▶ **DOCUMENT TEXT**:
The manufacturing company has limited amount of resources. Therefore, it is essential to consider available resources in the plant when minimizing the manufacturing cost. When the biscuits are manufactured, manufacturing process cannot exceed consuming the available amount of resources such as the number of labourers and the machine capacity. The management is repeatedly adjusting the labour and machine requirements according to the monthly demand. Thus, in this study, labour and machine hour constraints were considered as soft constraints.

・ Machine Hours

A batch of each product takes a certain processing time. The required total processing time for the monthly production should be less than or equal to total available machine hours per month. If the demand cannot be satisfied with the available total machine hours, number of working hours per day and working days per month can be increased up to some level in the model solving step. Therefore, machine hour constraint was considered as a soft constraint. Then, the machine hour constraint, in general, is as follows:

${\sum}_{i=1}^{11}{t}_{i}{x}_{i}}\le T$ for $i=1,2,\cdots ,11$ ,

where t_{i} is the total processing time (in minutes) per batch of the i^{th} product and T is the available machine time (in minutes) per month.

▶ **PROBLEM DETAILS**:
Use the text on resource constraints in biscuit manufacturing to answer these questions.
1. What does the management repeatedly adjust the labour and machine requirements according to?
2. What two things can be increased up to some level if the available total machine hours cannot satisfy the demand?
3. What does T stand for in the machine hour constraint?

▶ **RECORDS**:
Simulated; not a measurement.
{"formula": "VS2", "space_group": "P6_3/mmc", "property": "relaxed structure and formation energy", "method": {"name": "r²SCAN+rVV10", "program": "dft", "known_error": "On layered crystals in our tests, it missed measured formation enthalpies by 0.08 eV per atom and volumes by 1.9% on average. Its competing phases and elements may have used any of our builds. Put on one zero, their energies agreed within 0.13 meV per atom in nine of ten, but about one magnetic run in fifty ended in another state."}, "notes": ["The hull is built from a list of measured and predicted phases of these elements, in the same method. Most of those were relaxed by a learned potential and then loosely by DFT, which in a few left the potential's cell as it was.", "In our tests the cohesive energies of 22 transition metals missed by 0.4 eV per atom on average, and a compound carries its elements' errors in proportion.", "The states at the Fermi level are averaged over about 0.1 eV.", "A label such as V1 counts that element's sites, in the structure's order.", "The formation energy is relative to bcc V and orthorhombic S₈.", "Without a U, r²SCAN+rVV10 can turn an insulating sulfide or selenide with moments into a metal, as r²SCAN did GaV₄S₈ in our tests, though most such metals had no gap in HSE06 either.", "r²SCAN+rVV10 can give a metal moments that are too large, or that the real one lacks, and can choose the wrong order."], "caution": "Some of these results are doubtful; see the notes after them.", "structure": {"cell": {"a": 3.203, "c": 23.602}, "sites": [["V", "2a", 0, 0, 0], ["V", "2b", 0, 0, 0.25], ["S", "4f", "1/3", "2/3", 0.0612], ["S", "4f", "1/3", "2/3", 0.6877]], "relaxed_in": "r²SCAN+rVV10", "before_relaxation": {"source": "a guess, made by putting other elements into a known structure and scaling its cell", "space_group": "P6_3/mmc", "cell": {"a": 3.28, "c": 23.246}, "sites": [["V", "2a", 0, 0, 0], ["V", "2b", 0, 0, 0.25], ["S", "4f", "1/3", "2/3", 0.066], ["S", "4f", "1/3", "2/3", 0.6837]]}}, "values": {"formation_energy_eV_per_atom": -1.041, "energy_above_hull_meV_per_atom": 22, "cohesive_energy_eV_per_atom": 4.74, "band_gap_eV": 0.0, "states_at_fermi_level_per_eV_per_atom": 0.24, "unenhanced_sommerfeld_coefficient_mJ_per_K2_per_mol_of_atoms": 0.58, "density_g_per_cm3": 3.65, "volume_Å3_per_atom": 17.47, "magnetic_order": "ferromagnetic", "kind_of_order_is_decided_in_this_method": false, "net_moment_μB_per_formula_unit": 0.92, "dimensions_of_bonding": 2, "is_polar": false, "nearest_neighbours_Å": {"V–S": 2.35}, "neighbours": {"V1": "6 S at 2.35 Å [VS₆ octahedron, angles 86 to 94°]", "V2": "6 S at 2.36 Å and 6 V at 3.20 Å [VS₆ trigonal prism]", "S1": "3 V at 2.35 Å", "S2": "3 V at 2.36 Å"}, "lowest_mixture_of_other_formulas": [{"formula": "V5S8", "space_group": "C2/m", "share_of_atoms": 0.722, "formation_energy_eV_per_atom": -1.218, "structure_is_from": "the Materials Project"}, {"formula": "VS4", "space_group": "C2/c", "share_of_atoms": 0.278, "formation_energy_eV_per_atom": -0.661, "structure_is_from": "the Materials Project"}], "energy_above_that_mixture_meV_per_atom": 22}, "notes_on_the_results": {"notes": ["DFT reaches this structure both by itself and after a learned potential has taken the relaxation's first steps. No distortion of lower symmetry was looked for, except any that an order of spins or orbitals brings, so the crystal may be unstable against one.", "Through its 6 S, each V shares edges with 6 V.", "The strongest bonds, judged by their lengths, form layers, and the shortest contact between those is S–S at 3.51 Å.", "Another structure of this formula, one from the Materials Project in space group P6_3/mmc too but with its atoms arranged differently, lies 8 meV per atom below the crystal. That structure has a formation energy of −1.050 eV per atom and 17.7 Å³ per atom, and is listed with 6 atoms in its primitive cell. On its own mesh of k-points, that structure's gap is 0.1 eV in r²SCAN+rVV10 (a full calculation may find another magnetic order, and a gap that differs by about 1 eV).", "The magnetic order is undecided, since the lowest states are too close to rank with confidence.", "It has no gap, as the valence and conduction bands overlap, by at least 0.39 eV."]}, "run_times": {"relaxation_and_ground_state": ["The learned potential PET-OMat, first guess at the structure, which DFT may not use (12 atoms): 11 s on 4 vCPUs (Intel Xeon).", "r²SCAN+rVV10 single point, 3 runs (12 atoms): from 10 s (288 k-points, light settings) to 17 s (64 k-points, spin-polarised) on 4 vCPUs (Intel Xeon), summing to 41 s.", "r²SCAN+rVV10 single point, 7 runs (spin-polarised, light settings): from 6 s (12 atoms, 288 k-points) to 34 s (48 atoms, 72 k-points) on 16 vCPUs, summing to 1.9 min.", "r²SCAN+rVV10 relaxation, 7 runs (12 atoms, spin-polarised): from 10 s (288 k-points, 2 steps) to 22 s (675 k-points, 4 steps) on 16 vCPUs (AMD EPYC), summing to 1.7 min.", "r²SCAN+rVV10 single point with band energies, 3 runs (12 atoms, 675 k-points, spin-polarised): from 9 s (bands at 16 k-points) to 35 s (bands at 106 k-points) on 16 vCPUs, summing to 67 s.", "Together these used 78 vCPU-minutes."]}}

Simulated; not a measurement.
{"material": "ZrGa₂ on InP(001)", "family": "metallic compounds on III–V and II–VI semiconductors", "design": {"semiconductor": "InP", "face": "(001)", "contact": "ZrGa2"}, "name": "ZrGa₂ on InP(001)", "semiconductor": "InP", "semiconductor_face": "(001)", "contact": "ZrGa2", "contact_structure": "relaxed from COD 1522709", "contact_space_group": "Cmmm", "spin": "none, so any magnetic order is left out", "terminating_element": null, "segregated_element": null, "method": "Periodic cells of alternating semiconductor and contact, each with two interfaces and its own orientation of the contact, which takes the strain. The learned potential PET-MAD chose each cell's endings and arrangement. Our DFT code then relaxed all but the semiconductor's middle in r²SCAN (PAW, 480 eV). A barrier joins r²SCAN's Fermi level to the bulk's HSE06 band edges through the electrostatic potential in that middle, with spin–orbit coupling in the valence edge. It and the interface energy are means of the cell's two interfaces. The interface energy is against the bulk semiconductor and the strained contact, whose strain energy is the learned potential's, at the chemical potentials given, which are in the middle of any range that is left free, and against the pure element for any added atoms. That with no reservoir has each cell at the potentials that favour it least, of those that the two crystals allow. A relaxation has settled once its forces are under 0.12 eV/Å and the next 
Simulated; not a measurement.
{"subject": "A step of wet etching: the Si–Ge bond of Si(GeH₃)F₂–GeH₃, attacked in water by F⁻, with 3 further water molecules", "context": "The cluster is a free molecule that stands for one site of SiGe, with no lattice to hold it. The etchant is met in ammonium fluoride and buffered HF. Clusters and etchants are crossed systematically, so this needn't be a workable etch, and one step's rate isn't a film's etch rate.", "cluster_smiles": "F[Si:1](F)([GeH3])[GeH3:2]", "etchant_smiles": "[F-:3]", "numbered_atoms": "1 is the centre, 2 leaves it, and 3 or an atom like it attacks. Protons on N, O, S and halogens are free to move, so the names are of the starting forms.", "total_charge": -1, "method": {"search": "A learned potential (OrbMol-v2), with a correction for the solvent that we fitted to DFT, searched at random for the complexes, intermediates and saddles, with protons passing directly or by way of the other molecules. It kept only paths on which the named etchant breaks the named bond, though a water may bind the centre too, and which leave the cluster's other bonds whole. So an attack by another of the molecules, on another bond or on a capping group may be faster. Most of that search ran on a quicker network that we taught to copy the potential, which then refined the lowest. All structures are closed shells, so no path by way of radicals, or of the solid's own electrons and holes, was searched.", "structures_and_vibrations": "B3LYP-D4 in PySCF, in a C-PCM continuum of water with SMD's radii (but at least 2 Å for metals), then converged the lowest candidates, followed each saddle downhill to both its ends by relaxations in short steps, and gave the vibrations, by differences of its forces. Its basis is def2-SVP on H to F, and def2-TZVP on heavier atoms without the main groups' f functions, with diffuse functions on N, chalcogens and halogens. Every structure, vibration and energy here is from DFT or beyond. B3LYP-D4 can misjudge two unlike saddles by 30 kJ/mol against ωB97M-V, so one that it passed over may be lower in that method.", "energies": "Final energies are single points by PySCF, in the def2-TZVPD basis with density fitting, in SMD's continuum of water at 25 °C, with SMD18's radii for Br and I and at least 2 Å for each metal. Elements past Kr have def2's scalar-relativistic core potentials, and there is no other relativity, no spin–orbit coupling and no counterpoise correction. The second continuum is C-PCM, with 1.2 times the van der Waals radii (1.32 Å for H, and at least 2.4 Å for metals) and no surface tensions. The values in a vacuum are on the same structures. There most ions with two or more negative charges don't bind their last electrons, which only the basis holds in. CCSD(T) is a composite estimate of its basis limit in a vacuum, with ωB97M-V's solvation energy added: Hartree–Fock in quadruple zeta, MP2's correlation extrapolated from triple and quadruple zeta (both by PySCF), and Psi4's DLPNO-CCSD(T) less its local 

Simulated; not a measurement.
{"pair": "Sb–Ba", "atomic_numbers": [51, 56], "series": ["Short-range repulsion between Sb and another atom", "Short-range repulsion between Ba and another atom"], "about": "The energy of two neutral atoms as they're pushed together, over that of the separate atoms in the same method. It sets how an ion scatters and slows in plasma etching, sputtering and implantation. Each value is that of the lowest electronic state found with the nuclei at rest. A real collision can be too fast to stay in that state, and can eject electrons, and in a solid the neighbours change the last few eV.", "method": "All-electron calculations in PySCF, spin-unrestricted, with scalar relativity (spin-free X2C), Gaussian nuclei, density fitting and no spin–orbit coupling. The basis is Dyall's uncontracted all-electron triple-zeta one, to which we added even-tempered diffuse functions, and d and f functions in its gaps. It has no counterpoise correction. Of the functionals, r²SCAN is the main one, and only ωB97M-V has a term for dispersion.", "search": "At each distance r²SCAN searched the spins and the numbers of filled σ, π, δ and φ orbitals, in the like double-zeta basis, with real orbitals and the symmetry C2v. It moved one electron at a time, tried the neighbouring distances' configurations and orbitals, and tried opposite spins on the two atoms. The other methods ranked up to twelve of its configurations within 2 eV of its lowest, in that basis. Its own lowest few and each of theirs were then run in the triple-zeta basis, where each method gives its lowest. They all start from r²SCAN's orbitals, so they can miss a state that it puts higher or lacks, as where Hartree–Fock would part the two spins further, or slide into another of the same symmetry. For each free atom, up to eight within 2 eV were run in every method. A d-block atom was also run from every high-spin filling of its s and d orbitals, and of their hybrids. Under about 100 eV, Hartree–Fock then made a like search of its own for the pair, and gives the lower of its two results. MP2 and CCSD(T) weren't run on that search's states.", "correlated_methods": "CCSD(T) is unrestricted MP2 in the triple-zeta basis, plus the difference between CCSD(T) and MP2 in the double-zeta one, without its highest empty orbitals. For the pair it's the lowest over the configurations that are lowest in r²SCAN, ωB97M-V or MP2. A run with an amplitude over 0.6 has broken down, and isn't counted, for the pair or for an atom. CCSD(T) also needs the same Hartree–Fock determinant in both bases. So under 100 eV it isn't given where a jump in the difference between their MP2 correlation energies suggests otherwise, as at about 0.2% of points. MP2 and CCSD(T) correlate the outer 25 of the 107 electrons, and are given only at distances where a gap still lies between those and the rest. In MP2 tests of four heavy pairs that freeze shallow shells, that raised the repulsion by up to 4% at 20 to 110 eV, and by up to 16% at a few eV.", "formulas": "ZBL, Kr–C and Molière aren't calculations of this pair. They're the general screened Coulomb formulas that simulators of sputtering and implantation use, with the last two on Firsov's screening length, as in SDTrimSP's manual (Mutzke et al., report IPP 2019-02).", "numerical_checks": "A sample of 87 pairs was searched again, about twice as widely. Atoms with open d shells are the hardest to search, and there is one such atom in 38 of those pairs, and two in 13. Of the sample's 1810 distances, the second search was over 0.05 eV lower at 5 (at worst by 0.08 eV, for Mg–La at 2.2 Å, or 4% of its energy of 2.11 eV), and the first at 4 (at worst by 0.12 eV, for Br–Zr at 2 Å, or 7.1% of its energy of -1.67 eV). At 24 test geometries of 12 pairs, a much finer grid, exact integrals on the same density, and dropping fewer nearly dependent functions each moved r²SCAN's repulsion by at most 0.004 eV, and at most 0.7%.", "lab_check": "This sort of pair hasn't been checked against measurements, which we have only for pairs of noble gases. Pairs of noble gases missed our check against 26 curves of 14 pairs, which were fitted to the scattering of fast beams between 1954 and 1974, and mostly come from one review (Leonas, Sov. Phys. Usp. 15, 266 (1973)). At the middles of those curves, from 0.4 to 78 eV, r²SCAN's closest approach is off by a mean 5.4% (the mark was 5%, the signed mean is +3.7% and the worst 13%), CCSD(T)'s by 5.4% and the ZBL formula's by 9.7%. In its changes between pairs, of a mean 0.61 Å, r²SCAN is off by 21% (the mark was a third), with the right sign in 219 of the 222 over 0.1 Å.", "free_atoms_in_r²SCAN": {"Sb": {"spin": 3, "highest_filled_level_eV": -5.83}, "Ba": {"spin": 0, "highest_filled_level_eV": -3.21}}, "energies_eV": [{"distance_Å": 0.35, "r²SCAN": 10140.3, "LDA": 10113.2, "PBE0": 10135.6, "ωB97M-V": 10141.6, "Hartree–Fock": 10160.9, "ZBL": 10664.4, "Kr–C": 9723.8, "Molière": 11068.7}, {"distance_Å": 0.4, "r²SCAN": 7086.9, "LDA": 7061.8, "PBE0": 7083.6, "ωB97M-V": 7089.1, "Hartree–Fock": 7113.0, "ZBL": 7338.6, "Kr–C": 6636.1, "Molière": 7901.6}, {"distance_Å": 0.45, "r²SCAN": 5079.4, "LDA": 5057.4, "PBE0": 5077.0, "ωB97M-V": 5082.1, "Hartree–Fock": 5105.5, "MP2": 5095.5, "CCSD(T)": 5098.4, "ZBL": 5193.1, "Kr–C": 4651.5, "Molière": 5760.1}, {"distance_Å": 0.5, "r²SCAN": 3734.6, "LDA": 3715.7, "PBE0": 3733.4, "ωB97M-V": 3737.7, "Hartree–Fock": 3761.5, "MP2": 3750.0, "CCSD(T)": 3753.3, "ZBL": 3759.0, "Kr–C": 3333.3, "Molière": 4264.2}, {"distance_Å": 0.6, "r²SCAN": 2065.0, "LDA": 2049.7, "PBE0": 2065.3, "ωB97M-V": 2069.4, "Hartree–Fock": 2092.6, "MP2": 2076.0, "CCSD(T)": 2081.4, "ZBL": 2075.9, "Kr–C": 1804.2, "Molière": 2414.7}, {"distance_Å": 0.7, "r²SCAN": 1235.5, "LDA": 1223.2, "PBE0": 1236.0, "ωB97M-V": 1239.3, "Hartree–Fock": 1260.9, "MP2": 1244.1, "CCSD(T)": 1248.8, "ZBL": 1208.5, "Kr–C": 1029.9, "Molière": 1409.7}, {"distance_Å": 0.8, "r²SCAN": 785.2, "LDA": 775.6, "PBE0": 785.3, "ωB97M-V": 788.2, "Hartree–Fock": 804.3, "MP2": 793.8, "CCSD(T)": 795.7, "ZBL": 731.7, "Kr–C": 610.8, "Molière": 840.8}, {"distance_Å": 0.9, "r²SCAN": 502.9, "LDA": 495.8, "PBE0": 502.7, "ωB97M-V": 505.0, "Hartree–Fock": 516.0, "MP2": 509.2, "CCSD(T)": 510.2, "ZBL": 457.1, "Kr–C": 372.4, "Molière": 509.5}, {"distance_Å": 1.0, "r²SCAN": 326.3, "LDA": 320.6, "PBE0": 326.2, "ωB97M-V": 327.9, "Hartree–Fock": 336.8, "MP2": 330.3, "CCSD(T)": 331.4, "ZBL": 293.1, "Kr–C": 231.7, "Molière": 312.7}, {"distance_Å": 1.1, "r²SCAN": 218.1, "LDA": 213.7, "PBE0": 218.2, "ωB97M-V": 219.5, "Hartree–Fock": 226.4, "MP2": 221.2, "CCSD(T)": 222.1, "ZBL": 192.3, "Kr–C": 146.4, "Molière": 193.8}, {"distance_Å": 1.2, "r²SCAN": 149.7, "LDA": 146.3, "PBE0": 149.8, "ωB97M-V": 150.8, "Hartree–Fock": 156.3, "MP2": 151.9, "CCSD(T)": 152.7, "ZBL": 128.8, "Kr–C": 93.54, "Molière": 121.1}, {"distance_Å": 1.3, "r²SCAN": 104.7, "LDA": 101.8, "PBE0": 104.7, "ωB97M-V": 105.6, "Hartree–Fock": 110.3, "MP2": 106.3, "CCSD(T)": 107.0, "ZBL": 87.88, "Kr–C": 60.32, "Molière": 76.24}, {"distance_Å": 1.4, "r²SCAN": 73.71, "LDA": 71.2, "PBE0": 73.75, "ωB97M-V": 74.52, "Hartree–Fock": 78.73, "MP2": 74.98, "CCSD(T)": 75.69, "ZBL": 60.99, "Kr–C": 39.19, "Molière": 48.27}, {"distance_Å": 1.5, "r²SCAN": 51.87, "LDA": 49.64, "PBE0": 51.92, "ωB97M-V": 52.61, "Hartree–Fock": 56.28, "MP2": 52.83, "CCSD(T)": 53.51, "ZBL": 42.98, "Kr–C": 25.61, "Molière": 30.72}, {"distance_Å": 1.6, "r²SCAN": 36.25, "LDA": 34.12, "PBE0": 36.24, "ωB97M-V": 36.84, "Hartree–Fock": 40.14, "MP2": 36.98, "CCSD(T)": 37.58, "ZBL": 30.71, "Kr–C": 16.82, "Molière": 19.64}, {"distance_Å": 1.8, "r²SCAN": 17.12, "LDA": 15.51, "PBE0": 17.19, "ωB97M-V": 17.69, "Hartree–Fock": 20.48, "MP2": 17.85, "CCSD(T)": 18.29, "ZBL": 16.25, "Kr–C": 7.347, "Molière": 8.116}, {"distance_Å": 2.0, "r²SCAN": 7.36, "LDA": 6.329, "PBE0": 7.6, "ωB97M-V": 8.074, "Hartree–Fock": 10.59, "MP2": 8.369, "CCSD(T)": 8.69, "ZBL": 8.943, "Kr–C": 3.25, "Molière": 3.396}, {"distance_Å": 2.2, "r²SCAN": 2.262, "LDA": 1.478, "PBE0": 2.54, "ωB97M-V": 2.991, "Hartree–Fock": 5.327, "MP2": 3.202, "CCSD(T)": 3.484, "ZBL": 5.068, "Kr–C": 1.453, "Molière": 1.435}, {"distance_Å": 2.4, "r²SCAN": -0.263, "LDA": -0.872, "PBE0": 0.028, "ωB97M-V": 0.437, "Hartree–Fock": 2.488, "MP2": 0.686, "CCSD(T)": 0.861, "ZBL": 2.937, "Kr–C": 0.655, "Molière": 0.612}, {"distance_Å": 2.6, "r²SCAN": -1.388, "LDA": -1.872, "PBE0": -1.089, "ωB97M-V": -0.715, "Hartree–Fock": 1.089, "MP2": -0.424, "CCSD(T)": -0.339, "ZBL": 1.73, "Kr–C": 0.297, "Molière": 0.263}], "closest_approach": {"about": "The turning point of a head-on collision with that energy in the centre-of-mass frame, by interpolating each method's energies.", "values": [{"energy_eV": 1, "distance_Å": {"r²SCAN": 2.281, "LDA": 2.23, "PBE0": 2.303, "ωB97M-V": 2.341, "MP2": 2.365, "CCSD(T)": 2.385, "ZBL": 2.812, "Kr–C": 2.294, "Molière": 2.285}, "formulas'_errors_in_%_of_r²SCAN's_distance": {"ZBL": 23.3, "Kr–C": 0.5, "Molière": 0.1}, "of_the_methods_but_Hartree–Fock": {"spread_in_%_of_r²SCAN's_distance": 6.8, "against_ZBL": "all stop the atoms closer together"}}, {"energy_eV": 3, "distance_Å": {"r²SCAN": 2.161, "LDA": 2.121, "PBE0": 2.175, "ωB97M-V": 2.199, "Hartree–Fock": 2.352, "MP2": 2.212, "CCSD(T)": 2.228, "ZBL": 2.392, "Kr–C": 2.02, "Molière": 2.029}, "formulas'_errors_in_%_of_r²SCAN's_distance": {"ZBL": 10.7, "Kr–C": -6.5, "Molière": -6.1}, "of_the_methods_but_Hartree–Fock": {"spread_in_%_of_r²SCAN's_distance": 4.9, "against_ZBL": "all stop the atoms closer together"}}, {"energy_eV": 10, 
0.2405, 0.836], ["O", 0.1094, 0.9132, 0.7227], ["N", 0.1181, 0.1572, 0.4618], ["O", 0.3961, 0.1678, 0.7784], ["O", 0.1264, 0.7884, 0.8076], ["O", 0.8699, 0.5434, 0.6859], ["O", 0.3094, 0.6941, 0.8293], ["O", 0.6676, 0.6584, 0.7142], ["N", 0.3567, 0.9465, 0.6875], ["Ta", 0.3617, 0.3416, 0.9219], ["O", 0.5165, 0.9752, 0.4937], ["O", 0.4125, 0.8742, 0.5621], ["O", 0.452, 0.4071, 0.8842], ["La", 0.7603, 0.6407, 0.6436], ["O", 0.4821, 0.5375, 0.6726], ["O", 0.1458, 0.7331, 0.5439], ["Ta", 0.3963, 0.4999, 0.5856], ["N", 0.1974, 0.0507, 0.536], ["O", 0.1129, 0.9238, 0.8741], ["O", 0.0948, 0.2801, 0.7682], ["N", 0.9817, 0.0887, 0.7505], ["O", 0.7885, 0.2408, 0.7297], ["O", 0.3748, 0.1898, 0.9345], ["O", 0.9606, 0.3813, 0.7203], ["O", 0.0194, 0.6946, 0.7097], ["O", 0.2449, 0.3009, 0.8884], ["Ta", 0.499, 0.8854, 0.6636], ["O", 0.9717, 0.1979, 0.686], ["Ta", 0.0399, 0.6337, 0.9271], ["La", 0.5336, 0.0983, 0.9107], ["O", 0.6135, 0.1934, 0.4684], ["Ta", 0.0077, 0.5271, 0.7096], ["O", 0.3383, 0.4103, 0.5496], ["O", 0.7647, 0.4698, 0.6174], ["O", 0.2871, 0.957, 0.4613], ["O", 0.127, 0.144, 0.8416], ["O", 0.5253, 0.9576, 0.81], ["La", 0.8563, 0.4073, 0.5674], ["La", 0.8219, 0.3333, 0.6665], ["O", 0.3916, 0.7574, 0.4876], ["O", 0.3017, 0.4354, 0.9576], ["O", 0.8181, 0.887, 0.8885], ["O", 0.5004, 0.358, 0.7592], ["La", 0.4776, 0.3109, 0.8242], ["O", 0.7041, 0.1882, 0.6338], ["O", 0.5532, 0.6167, 0.8031], ["Ta", 0.3935, 0.0325, 0.8113], ["Ta", 0.6223, 0.0948, 0.6033], ["Ta", 0.9188, 0.3713, 0.9209], ["O", 0.3589, 0.982, 0.9362], ["O", 0.6592, 0.4326, 0.8339], ["O", 0.8315, 0.3327, 0.8779]]}, "definitions": "The barrier for holes is the channel's valence edge less the insulator's, and that for electrons is the insulator's conduction edge less the channel's. By our own rule, the glass's valence edge passes over one filled level for every 20 anions, which in oxides usually puts it 0.2 to 0.7 eV under the highest, and with nitrogen can put it further. Its conduction edge passes over up to as many empty levels that are spread over fewer than ten atoms.", "run_times": ["r²SCAN and HSE06 on the channel's crystal in our DFT code (8 atoms): 52 s on 16 vCPUs (AMD EPYC).", "melt, quench and vibrations of the glass with PET-MAD, 6 runs (93 atoms): 976 to 1,586 s each on 4 vCPUs (Intel Xeon).", "r²SCAN relaxation of the glass in our DFT code, 6 runs (93 atoms): 315 to 918 s each on 16 vCPUs (Intel Xeon).", "levels of the glass in our DFT code, once with HSE06 and twice with dielectric-dependent PBE0, 6 runs (93 atoms): 209 to 682 s each on 16 vCPUs (AMD EPYC, Intel Xeon).", "melt and quench of the insulator on the channel with PET-MAD, 10 runs (239 atoms): 629 to 1,453 s each on 16 vCPUs (AMD EPYC, Intel Xeon).", "r²SCAN relaxation of the stack in our DFT code, 10 runs (239 atoms): 342 to 2,094 s each on 16 vCPUs (AMD EPYC, Intel Xeon)."]}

▶ **REPLY**:
1. The management repeatedly adjusts them according to the monthly demand.
2. The number of working hours per day and the number of working days per month can be increased.
3. T stands for the available machine time (in minutes) per month.